The North Country School
Since it was first established in the mid-1930s, North Country School has been engaging middle school-aged students in outdoor education and outdoor work. For almost as long, the school’s students have made their own maple syrup. Recently, the school partnered with long-term neighbor and professional syrup maker, Tony Corwin of South Meadow Farm Maple Sugarworks, to make better use of its maple resources. Today, the school maintains two operations. The first, managed by students and teachers, includes approximately 500 bucket taps with a wood-fired boiler. The second includes a modern, automated operation in which sap from approximately 4,000 trees is collected and transported across Rt. 73 for processing in Tony’s sugarhouse. The school is currently thinning a newly acquired forest for Tony to begin tapping. Participants will be able to see these developments in action.

The Uihlein Forest
Cornell University has conducted research and extension for the maple industry at the Uihlein Forest for more than 40 years. Situated on 200 acres just outside the village of Lake Placid, there are 5,000 taps on vacuum and 20 “sweet trees” that are tested each year with buckets. A new visitors center was built in 2008 and includes taphole maple lumber that came from trees harvested on the property in 2006. The sugarbush has been intensively managed for more than 40 years and contains several research projects, as well as ginseng, mushroom and beech-herbicide research/demonstration trials. Cornell also owns a seven-acre field in Lake Placid that was planted to sweet trees in 1982 by Lew Staats. This orchard was used to test the offspring of the original 53 sweet trees identified by the U.S. Forest Service in the 1960s. Recently, a community garden was also established on the site, and contains 27 16-foot by 16-foot garden plots for residents of Lake Placid to grow fruits and vegetables.

Heaven Hill Farm
Heaven Hill Farm is located adjacent to the Uihlein Forest and is the original home of Henry Uihlein. It is now under the careful stewardship of the Henry II and Mildred A. Uihlein Foundation, which has taken great strides over the past several years to turn the property into a community asset. Its efforts have included working with Lake Placid Mayor Jamie Rogers, Cornell University and students from Northwood School to renovate the old sugarhouse and make it operable once again. The old open-top evaporator was removed and a new 2.5 x 8 wood-fired arch was installed in March 2008. They now operate approximately 100 buckets and 300 taps on gravity-based tubing. The students have also collaborated on several research projects, with Heaven Hill serving as the test site for sugarbush thinning trials, timing of tapping research and correlating taphole closure rates with sap production. Heaven Hill Farms also lives up to its name and offers the best views in the Adirondacks, so be sure to bring your camera.

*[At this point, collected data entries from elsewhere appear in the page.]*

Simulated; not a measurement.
{"formula": "GdTmAg2O4", "space_group": "P-3m1", "property": "band gap", "method": {"name": "HSE06, without phonons or spin–orbit coupling", "program": "our DFT code", "known_error": "In our tests on 80 compounds of Cu or Ag, HSE06 missed the measured gap by 0.35 eV on average, and was usually too narrow."}, "notes": ["Whether the gap is direct is judged in the zone of the magnetic cell, which is twice as large as the crystal's primitive cell and folds its bands.", "Real 4f levels can lie within the gap, and absorb light below it.", "HSE06 with spin–orbit coupling isn't set up here for magnets.", "The remaining notes are on the crystal's structure and ground state.", "Tm is calculated as trivalent, with its 4f electrons held in the core, so their moment and levels are left out. Its PAW file is pslibrary's, regenerated with an added f projector that was set by agreement with VASP.", "Tm's empty 4f level may really lie below the conduction band, and narrow the gap.", "r²SCAN can choose the wrong magnetic order, or give one to a crystal that really has none."], "values": {"band_gap_eV": 3.74, "gap_type": "indirect", "least_direct_gap_eV": 3.82, "band_gap_with_spin_orbit_eV": null}, "structure": {"cell": {"a": 3.497, "c": 12.419}, "sites": [["Ag", "2d", "1/3", "2/3", 0.2536], ["Gd", "1a", 0, 0, 0], ["Tm", "1b", 0, 0, 0.5], ["O", "2d", "1/3", "2/3", 0.0879], ["O", "2d", "1/3", "2/3", 0.4194]], "relaxed_in": "r²SCAN", "starting_structure": "a calculated one from the Open Quantum Materials Database"}, "ground_state": {"method": "r²SCAN", "program": "our DFT code", "energy_above_hull_meV_per_atom": 13, "band_gap_eV": 2.78, "magnetic_order_without_the_4f_moments_of_Tm": "antiferromagnetic"}, "run_times": {"this_property": ["Our DFT code, HSE06 single point with band energies (16 atoms, 36 k-points, bands at 5 k-points, spin-polarised): 6.7 min on 16 vCPUs (Intel Xeon)."]}}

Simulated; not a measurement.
{"formula": "CsScGeTe3", "space_group": "P2_1/m", "property": "electric field gradients and quadrupole couplings", "method": {"name": "r²SCAN+rVV10", "program": "dft", "known_error": "In our tests on 74 crystals, 83 quadrupole couplings of various elements lay typically 10% from the measured ones, and within 25% four times in five, though small ones can be far off."}, "notes": ["The gradients are for atoms at rest. Vzz is the tensor's principal value of largest size. A coupling is the size of eQVzz/h, for the isotope's tabulated quadrupole moment Q (Stone, IAEA, INDC(NDS)-0833, 2021). A site's number counts its element's sites in the structure's order.", "Spin–orbit coupling is left out, which can move the gradients at and beside Te. In our tests it moved some heavy elements' by next to nothing, and Bi's in Bi₂Se₃ by over half.", "The remaining notes are on the crystal's structure and ground state.", "Without spin–orbit coupling, a narrow gap in r²SCAN+rVV10 of a compound of Sb, Te, Hg or Tl can be too wide as well as too narrow.", "With spin–orbit coupling a gap in r²SCAN+rVV10 is usually too narrow, so it needn't be nearer the real one than the gap without."], "structure": {"cell": {"a": 9.548, "b": 4.17, "c": 11.756, "beta": 113.44}, "sites": [["Cs", "2e", 0.0503, 0.25, 0.2746], ["Sc", "2e", 0.5286, 0.25, 0.1549], ["Ge", "2e", 0.4343, 0.25, 0.5516], ["Te", "2e", 0.2984, 0.25, 0.9041], ["Te", "2e", 0.6469, 0.25, 0.7815], ["Te", "2e", 0.7473, 0.25, 0.4198]], "relaxed_in": "r²SCAN+rVV10", "starting_structure": "a calculated one from the Alexandria database"}, "values": {"sites": {"Cs": {"Vzz_1e21_V_per_m2": -6.7, "asymmetry": 0.62, "isotope": "133Cs", "quadrupole_coupling_size_MHz": 0.556, "highest_NQR_line_MHz": 0.114}, "Sc": {"Vzz_1e21_V_per_m2": -0.69, "asymmetry": 0.74, "Vzz_axis": "at 63° to its shortest bond (to Te)", "isotope": "45Sc", "quadrupole_coupling_size_MHz": 3.69, "highest_NQR_line_MHz": 0.745}, "Ge": {"Vzz_1e21_V_per_m2": -6.21, "asymmetry": 0.43, "isotope": "73Ge", "quadrupole_coupling_size_MHz": 29.4, "highest_NQR_line_MHz": 4.83}, "Te1": {"Vzz_1e21_V_per_m2": 0.63, "asymmetry": 0.0}, "Te2": {"Vzz_1e21_V_per_m2": 37.4, "asymmetry": 0.02}, "Te3": {"Vzz_1e21_V_per_m2": -29.3, "asymmetry": 0.61}}}, "ground_state": {"method": "r²SCAN+rVV10", "program": "dft", "energy_above_hull_meV_per_atom": 0, "magnetic_order": "none"}, "run_times": {"this_property": ["r²SCAN+rVV10 single point with electric field gradients (12 atoms, 120 k-points): 23 s on 16 vCPUs (Intel Xeon)."]}}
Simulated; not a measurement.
{"formula": "SnNbS2", "space_group": "P6_3/mmc", "property": "surface energy and work function", "of": {"face": "(0 0 0 1)", "terminations": ["S, with Nb at 1.55 Å beneath it as cut", "Sn, with S at 2.81 Å beneath it as cut"]}, "method": {"name": "r²SCAN on a slab", "program": "dft", "known_error": "In our r²SCAN tests, work functions were 0.2 eV too low on average and up to 0.7 (37 faces of 16 crystals), and five elements' mean surface energies within 21% of measurement; compounds' are untested."}, "notes": ["The surface stress is rough: in our test on one face of a metal, it went from 0.8 to 1.9 N/m with the mesh and the thickness.", "The cut breaks 10.3 Sn–S (2.81 Å) bonds per nm², for the two new faces together.", "The slab's two sides differ, so its energy and stress are their means, and any pair of numbers is in the order of the terminations.", "The slab is bare and stoichiometric. A learned potential (PET-OMat) chose its cut and starting positions, from which r²SCAN relaxed it, with its middle held. A reconstruction may have been missed, and no other thickness was tried.", "The values leave out spin–orbit coupling."], "structure": {"cell": {"a": 3.345, "c": 17.426}, "sites": [["Sn", "2a", 0, 0, 0], ["Nb", "2c", "1/3", "2/3", 0.25], ["S", "4e", 0, 0, 0.161]], "relaxed_in": "r²SCAN", "starting_structure": "a measured one from the Crystallography Open Database", "slab": {"atoms": 8, "thickness_A": 17.4, "surface_cell": {"a": 3.35, "b": 3.34, "gamma": 120.0}}}, "values": {"mean_surface_energy_J_per_m2": 0.43, "work_function_eV": [6.03, 3.26], "mean_tensile_surface_stress_averaged_over_directions_N_per_m": -0.5, "outer_atoms_move_out_from_slab_middle_A": [{"S": -0.04}, {"Sn": -0.2}]}, "ground_state": {"method": "r²SCAN", "program": "dft", "energy_above_hull_meV_per_atom": 0, "magnetic_order": "none"}, "run_times": {"this_property": ["The learned potential PET-OMat, first guess at the structure, which DFT may not use (8 atoms): 10 s on 4 vCPUs (Intel Xeon).", "The learned potential PET-OMat, screening and relaxations of candidate slabs, 3 runs (at most 112 atoms): from 53 s (1 face) to 4.3 min (13 faces) on 16 vCPUs (AMD EPYC), summing to 6.7 min.", "r²SCAN relaxation in a fixed cell (8 atoms, 121 k-points, cell with vacuum, 4 steps): 21 s on 4 vCPUs (AMD EPYC).", "r²SCAN relaxation in a fixed cell, 4 runs (cell with vacuum): from 35 s (32 atoms, 33 k-points, 6 steps) to 7.0 min (64 atoms, 18 k-points, 14 steps) on 16 vCPUs (AMD EPYC), summing to 12 min.", "r²SCAN single point, 4 runs (8 atoms): from 18 s (289 k-points, cell with vacuum) to 2.0 min (1,564 k-points) on 4 vCPUs (AMD EPYC), summing to 4.0 min.", "r²SCAN single point, 6 runs: from 46 s (16 atoms, 828 k-points) to 3.7 min (64 atoms, 36 k-points, cell with vacuum) on 16 vCPUs (AMD EPYC), summing to 9.7 min.", "Together these used 7.9 vCPU-hours.", "These runs were for 5 cuts of its faces together."]}}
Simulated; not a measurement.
{"material": "CrB₂ on Cd₂SeTe(110)", "family": "semiconductors under one contact", "design": {"semiconductor": "Cd2SeTe", "face": "(110)", "contact": "CrB2"}, "method": "Our DFT code. The contact is strained by up to 7% to fit the semiconductor's face, in up to eight orientations. For each, the learned potential PET-MAD searches where the two crystals end and how their outer atoms lie. Cells are ranked by its interface energy plus its energy for straining 1 nm of the contact. The lowest four, of those within 0.4 J/m² of the lowest, are relaxed in r²SCAN with PAW at 480 eV. Each alternates semiconductor and contact, with no vacuum and two interfaces, which are searched separately. Unless the face is polar, its barrier is the mean of the two. The electrostatic potential in the semiconductor's middle places the bulk's HSE06 band edges against r²SCAN's Fermi level, and the result is the mean over the cells. A cell's k-mesh is shifted to leave out the zone's centre and its other high-symmetry points, so that r²SCAN's narrow gap holds the Fermi level back less. VASP supplied the edges' small steps from the k-mesh to the true extrema, and the valence edge's rise by spin–orbit coupling.", "check_against_measurements": {"summary": "The calculated electron barriers were compared with 84 published values, for cleanly laid metals and a few silicides on 16 semiconductors, and their difference between two semiconductors under one contact was 0.42 eV off (root mean square), or 0.38 eV without two partly finished cases. Diamond, SiC, GaN and ZnO were then set aside, as their barriers had been 0.6 to 1.2 eV off in separate checks of changing the contact, and on the other eleven it was 0.30 eV off, against 0.58 eV for predicting none, with barriers that were 0.16 eV too low on average, and nearly 0.4 eV on ZnS, ZnTe and CdTe. The difference between two contacts on one III–V crystal was worse than predicting none, and so was that between two nitrides or other such compounds on Si or Ge. On Ge, counting a later comparison, six of the seven contacts that were calculated under 0.35 eV measure 0.49 to 0.60. The ordered alloys, InAs, GaSb, AlSb, AlP, BP, BAs, BeTe, CdSe, the polar faces of CdS, compound contacts on any of these but Si and Ge, hole barriers, interface energies and the effect of changing the face are unchecked.", "properties": {"electron barrier": {"bar": "missed, with an error in a change of 0.42 eV, against a bar of 0.40 and 1.50 for predicting no change, once two partly finished cases are counted", "least_change_taken_as_resolved": "0.45 eV"}}, "failed": {"a barrier's change between two contacts on one III–V crystal": "an error in a change of 0.22 eV, against a bar of 0.40 and 0.17 for predicting no change", "a barrier's change between two nitrides or other such compounds on Si or Ge": "an error in a change of 0.36 eV, against a bar of 0.40 and 0.26 for predicting no change"}}, "no_result": "4 of its 4 cells gave no result, as their electrons didn't reach self-consistency, their distances or energies were impossible, or their runs were lost.", "run_times": ["structure search with the learned potential PET-MAD, 6 runs (151 to 291 atoms): 987 to 2,391 s each on 16 vCPUs (AMD EPYC)."]}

The Parker Family Maple Farm
The Parker Family Maple Farm is a sugaring and dairy farm established in 1889 by Earl Parker’s grandparents. Earl, his wife, Patricia, and their son Michael operate the business today. Michael and his uncle, Loren Parker, a retired forester, are the sugarbush managers. Michael’s wife, Jennifer, makes all of the maple sugar, cream and granulated sugar, with plans to expand her array of maple confections this summer. She and Michael are the parents of the fifth-generation generation on the Parker Family Maple Farm. The sugarhouse is a modern wood structure, with an attached candy kitchen, bottling room and bathroom facilities. Most of the marketing is done through the gift shop, on the Internet and by mail order. The family also participates in two weekly farmers markets and wholesales to several orchards. Their busy Maple Weekends feature pancake breakfasts, horse-drawn wagon rides, cotton candy, tours and syrup and candy making demos. Currently, the Parkers have around 18,000 to 20,000 taps, some rented from Miner Institute, which borders the Parker property. It is all on a vacuum release system, which is transported with a tank and pumps to the sugarhouse by a flatbed truck. The sap is run through two reverse osmosis machines and is stored in an insulated bulk tank until it is boiled in a air-injected 6 X 16 oil-fired Leader Evaporator. The finished product is filtered using a 10-inch filter press, and syrup is stored in stainless steel barrels until it is canned in either plastic or glass containers.

Homestead Maple
Founded in 1994, Homestead Maple is a small sugarbush that has been a hobby business for the past 15 years, with 225 taps and 25 display buckets. Owner David Swan has begun upgrading this year to accommodate his plans to retire soon from the Border Patrol and make maple sugaring a more full-time venture. Upgrades this year have included replacing the original oil-fired evaporator with a Champion model Dominion and Grimm stainless steel unit and the addition of a vacuum pump, which doubled production this season. Homestead Maple sells most of its syrup directly out of the sugarhouse, but also uses independent representatives in Missouri and Maryland to sell the syrup out of the home. The sugarhouse features a dental light for expert grading of the syrup and Health Department-approved kitchen for future candy making. David’s mother designed the business logo, which features pioneers gathering sap using an oxen-drawn wagon in the sugarbush. The hand-cut maple leaf windows on the doors were created by Swan’s brother and attract late-night visitors with their steamy golden glow on cold spring nights.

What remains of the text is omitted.